[[ Page excerpt, beginning ]]

Back in the days of the Pilgrims a writer in London, Samuel Johnson, commented to his young friend James Boswell that we all want to be stared at, and if we have a legitimate reason, then let people stare all they want. What Johnson meant, I dare say, was that it’s fine getting attention by having “a claim to fame,” such as juggling or reciting classic poetry, but not so fine to be hogging the light with empty boasting or loud posturing. As they said in jolly old England: Empty barrels make the most noise.

In a classroom or large meeting, before my embers flare, I check my motivations: if I sense I am about to speak solely to boast or to boost myself, or even mostly to boost myself, then I will stay silent. Furthermore, by asking myself what exactly my contribution is to accomplish for the group, a lot of not-so-good impulses to share will vanish.

As I told Steven, to the group I bring my energy, my focus and my listening. And when listening, I know any contribution meant seriously is worth serious consideration. Therefore when someone speaks I will take some “moments” to respectfully process it. If instead I am too hasty to wait even a single moment, if I “step on the heels” of the previous speaker, then I am depriving both myself and the group of that “moment”—and I’m being disrespectful. As a Pilgrim put it, “Speak only if you are moved to speak; don’t speak if you are not moved.” To me this means: Don’t be speak on impulse, do take a moment to process, and then do take a moment to check yourself—don’t be hasty.

As a practical Zen Buddhist engineer might say: “If I don’t take a moment to “check in” as to whether I am moved—call it “getting centered” if you wish—then I am operating without data, merely guessing that my contribution is worth the group’s time. And guesses have no place in engineering.”

To think about individuals is to raise my eyes to a larger picture frame. “That’s me in the middle.”

The difference between a group of colleagues having a project meeting, and those same colleagues gathered in a tavern, is focus and self-discipline. And even in the pub a certain disciplined politeness prevails: If one guy is allowed to tell a story, then during the long course of the evening everyone else will also be allowed one story.

[[ Page excerpt, end ]]

_What you are asked to do_
From the page excerpt on speaking up in groups, list everything the writer claims to bring to the group in the paragraph beginning "As I told Steven".

[[ Information supplied, beginning ]]

Simulation summary

## a-InGaZnO (In:Ga:Zn = 2:1:1), O atom (bonded to 1 Ga and 2 Zn; 3.04 Å from the defect) at an O vacancy holding two H (charge +2; as one H on metal and a hydroxyl; the missing O was bonded to 2 Ga and 1 Zn; nearest metals Ga at 1.8 Å, Ga at 1.9 Å, Zn at 2.1 Å, Ga at 2.5 Å and Ga at 3.7 Å)
HSE06 on r2SCAN geometries results
remark: such values missed their lab check; a learned potential made the glass
¹⁷O QCC (C_Q): 5.61 MHz

## a-InGaZnO (In:Ga:Zn = 2:1:2), O atom (bonded to 2 In and 2 Zn at 1.99 to 2.18 Å), defect-free, quenched sample 1
DFT (r2SCAN) results
remark: such values missed their lab check; a learned potential made the glass
¹⁷O QCC (C_Q): -2.20 MHz
EFG tensor asymmetry: 0.52

## amorphous Ga2O3, O atom (bonded to 3 Ga; 2.68 Å from the defect) (the lower in coupling of 2 such) at an O vacancy holding one H (charge -1; as H on metal; the missing O was bonded to 3 Ga; nearest metals Ga at 1.6 Å, Ga at 1.6 Å, Ga at 2.1 Å, Ga at 3.3 Å and Ga at 3.4 Å)
HSE06 on r2SCAN geometries results
remark: such values missed their lab check; a learned potential made the glass; metals trap two of the electrons, and in HSE06 such forms are almost never as stable as charge +1
¹⁷O QCC (C_Q): 4.71 MHz

## a-InGaZnO (In:Ga:Zn = 3:1:2), O atom (neighbours Ga at 1.82 Å (which has 4 O), Zn at 1.92 Å (4 O), Zn at 1.94 Å (3 O); 3.19 Å from the defect) at interstitial H (charge -1; as H on metal; nearest metals Zn at 1.6 Å, In at 2.1 Å, Zn at 2.6 Å, Zn at 2.7 Å and Zn at 3.1 Å)
HSE06 on r2SCAN geometries results
remark: such values missed their lab check; a learned potential made the glass; usually not the lowest form at this charge
¹⁷O QCC (C_Q): 4.19 MHz
EFG tensor asymmetry: 0.73

## a-InGaZnO (In:Ga:Zn = 2:2:1), O atom (bonded to 1 In and 2 Zn; 3.23 Å from the defect) at interstitial H (charge -1; as a hydroxyl; nearest metals Zn at 2.4 Å, Zn at 2.5 Å, In at 2.8 Å, In at 2.9 Å and In at 2.9 Å)
HSE06 on r2SCAN geometries results
remark: such values missed their lab check; a learned potential made the glass; metals trap two of the electrons, and in HSE06 such forms are almost never as stable as charge +1; includes a lasting rearrangement of the glass
¹⁷O QCC (C_Q): 5.14 MHz

## a-InGaZnO (In:Ga:Zn = 3:2:1), O atom (bonded to 2 In, 1 Ga and 1 Zn at 1.99 to 2.26 Å), defect-free, quenched sample 1
r2SCAN with semicore states results
remark: such values missed their lab check; a learned potential made the glass
¹⁷O QCC (C_Q): 2.12 MHz

## a-InGaZnO (In:Ga:Zn = 1:3:6), O atom (bonded to 1 Ga and 3 Zn; 3.98 Å from the defect) at interstitial H (charge -1; as a hydroxyl; nearest metals Ga at 2.4 Å, Zn at 2.6 Å, In at 2.7 Å, In at 2.7 Å and Zn at 3.0 Å)
HSE06 on r2SCAN geometries results
remark: such values missed their lab check; a learned potential made the glass; metals trap two of the electrons, and in HSE06 such forms are almost never as stable as charge +1
¹⁷O QCC (C_Q): -2.34 MHz

## amorphous In-Zn-O with In:Zn = 2:1, O atom (bonded to 3 In and 1 Zn; 2.75 Å from the defect) at interstitial H (charge +1; as a hydroxyl; nearest metals Zn at 2.4 Å, In at 2.7 Å, In at 2.7 Å, Zn at 2.8 Å and In at 2.9 Å)
LAK on r2SCAN geometries results
remark: such values missed their lab check; a learned potential made the glass; includes a lasting rearrangement of the glass; the sign means little, as η is near 1
¹⁷O QCC (C_Q): 2.71 MHz

## amorphous In-Ga-Zn oxide (In:Ga:Zn = 5:1:3), O atom (bonded to 3 In; 2.99 Å from the defect) at interstitial H (charge +1; as a hydroxyl; nearest metals In at 2.5 Å, In at 2.7 Å, Zn at 2.8 Å, In at 2.9 Å and In at 3.0 Å)
LAK on r2SCAN geometries results
remark: such values missed their lab check; a learned potential made the glass; the sign means little, as η is near 1
¹⁷O QCC (C_Q): -2.73 MHz

## a-InGaZnO4 at a low density of 5.53 g/cm³, O atom (bonded to 4 In; 3.35 Å from the defect) at an O vacancy holding one H (charge -1; as H on metal; the missing O was bonded to 2 In and 1 Zn; nearest metals In at 2.0 Å, In at 2.1 Å, Zn at 2.7 Å, Zn at 3.5 Å and In at 3.6 Å)
LAK on r2SCAN geometries results
remark: such values missed their lab check; a learned potential made the glass; it may ionize in a larger cell; metals trap two of the electrons, and in HSE06 such forms are almost never as stable as charge +1
¹⁷O QCC (C_Q): 2.52 MHz

## a-InGaZnO (In:Ga:Zn = 5:1:6), O atom (bonded to 2 In and 1 Zn at 1.93 to 2.25 Å), defect-free, quenched sample 4
DFT (r2SCAN) results
remark: such values missed their lab check; a learned potential made the glass; the sign means little, as η is near 1
¹⁷O QCC (C_Q): 4.06 MHz
EFG tensor asymmetry: 0.98

## a-InGaZnO (In:Ga:Zn = 2:3:1), O atom (bonded to 1 In and 2 Ga; 2.38 Å from the defect) at interstitial H (charge -1; as H on metal; nearest metals In at 1.8 Å, Ga at 1.8 Å, Zn at 2.8 Å, Ga at 3.0 Å and In at 3.1 Å)
LAK on r2SCAN geometries results
remark: such values missed their lab check; a learned potential made the glass; usually not the lowest form at this charge
¹⁷O QCC (C_Q): 5.62 MHz

## amorphous In-Zn-O with In:Zn = 5:1, O atom (bonded to 3 In and 1 Zn at 2.05 to 2.28 Å), defect-free, quenched sample 1
r2SCAN with semicore states results
remark: such values missed their lab check; a learned potential made the glass
¹⁷O QCC (C_Q): -2.96 MHz

## amorphous In-Zn oxide (In:Zn = 1:3), O atom (bonded to 1 In and 3 Zn; 3.05 Å from the defect) at an O vacancy (charge +2; the missing O was bonded to 1 In and 3 Zn; nearest metals Zn at 1.9 Å, In at 2.6 Å, Zn at 2.7 Å, Zn at 2.7 Å and Zn at 3.1 Å)
HSE06 on r2SCAN geometries results
remark: such values missed their lab check; a learned potential made the glass
¹⁷O QCC (C_Q): -2.10 MHz

## a-InGaZnO (In:Ga:Zn = 4:2:3), O atom (bonded to 3 In and 1 Zn; 2.90 Å from the defect) at an O vacancy holding one H (charge +1; as H on metal; the missing O was bonded to 1 In, 1 Ga and 2 Zn; nearest metals Zn at 1.8 Å, Zn at 2.1 Å, In at 2.5 Å, Ga at 2.9 Å and Zn at 3.4 Å)
HSE06 on r2SCAN geometries results
remark: such values missed their lab check; a learned potential made the glass
¹⁷O QCC (C_Q): 3.26 MHz

## amorphous In-Zn-O with In:Zn = 1:1, O atom (bonded to 4 In; 2.48 Å from the defect) at an O vacancy holding two H (charge +2; as one H on metal and a hydroxyl; the missing O was bonded to 4 In; nearest metals In at 1.9 Å, In at 2.2 Å, In at 2.3 Å, In at 2.3 Å and Zn at 3.5 Å)
LAK on r2SCAN geometries results
remark: such values missed their lab check; a learned potential made the glass
¹⁷O QCC (C_Q): -1.77 MHz

## a-InGaZnO (In:Ga:Zn = 1:4:1), O atom (bonded to 2 In and 1 Ga at 1.83 to 2.09 Å), defect-free, quenched sample 2
DFT (r2SCAN) results
remark: such values missed their lab check; a learned potential made the glass
¹⁷O QCC (C_Q): 5.28 MHz
EFG tensor asymmetry: 0.33

## a-InGaZnO (In:Ga:Zn = 3:1:1), O atom (bonded to 2 In, 1 Ga and 1 Zn; 3.69 Å from the defect) at interstitial H (charge -1; as a hydroxyl; nearest metals Zn at 2.3 Å, Zn at 2.4 Å, Ga at 2.5 Å, Ga at 2.6 Å and In at 2.6 Å)
LAK on r2SCAN geometries results
remark: such values missed their lab check; a learned potential made the glass; it may ionize in a larger cell; metals trap two of the electrons, and in HSE06 such forms are almost never as stable as charge +1
¹⁷O QCC (C_Q): 3.01 MHz

## a-InGaZnO (In:Ga:Zn = 1:3:2), O atom (bonded to 1 In and 2 Ga; 3.36 Å from the defect) at an O vacancy holding one H (charge -1; as H on metal; the missing O was bonded to 3 Ga; nearest metals Ga at 1.4 Å, In at 2.1 Å, Zn at 2.4 Å, Ga at 3.3 Å and Ga at 3.4 Å)
HSE06 on r2SCAN geometries results
remark: such values missed their lab check; a learned potential made the glass; metals trap two of the electrons, and in HSE06 such forms are almost never as stable as charge +1
¹⁷O QCC (C_Q): 5.78 MHz

## amorphous In-Zn-O with In:Zn = 1:5, O atom (bonded to 1 In and 3 Zn; 2.88 Å from the defect) at interstitial H (charge +1; as a hydroxyl; nearest metals Zn at 2.5 Å, Zn at 2.5 Å, Zn at 2.5 Å, Zn at 2.6 Å and Zn at 2.7 Å)
HSE06 on r2SCAN geometries results
remark: such values missed their lab check; a learned potential made the glass
¹⁷O QCC (C_Q): 6.15 MHz

## amorphous In-Ga-O with In:Ga = 3:1, O atom (bonded to 2 In and 1 Ga; 2.89 Å from the defect) at an O vacancy holding two H (charge +2; as one H on metal and a hydroxyl; the missing O was bonded to 1 In and 2 Ga; nearest metals In at 1.8 Å, Ga at 1.8 Å, Ga at 2.7 Å, Ga at 2.9 Å and Ga at 3.5 Å)
HSE06 on r2SCAN geometries results
remark: such values missed their lab check; a learned potential made the glass
¹⁷O QCC (C_Q): -5.30 MHz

[[ Information supplied, end ]]

_Solution_
- Energy
- Focus
- Listening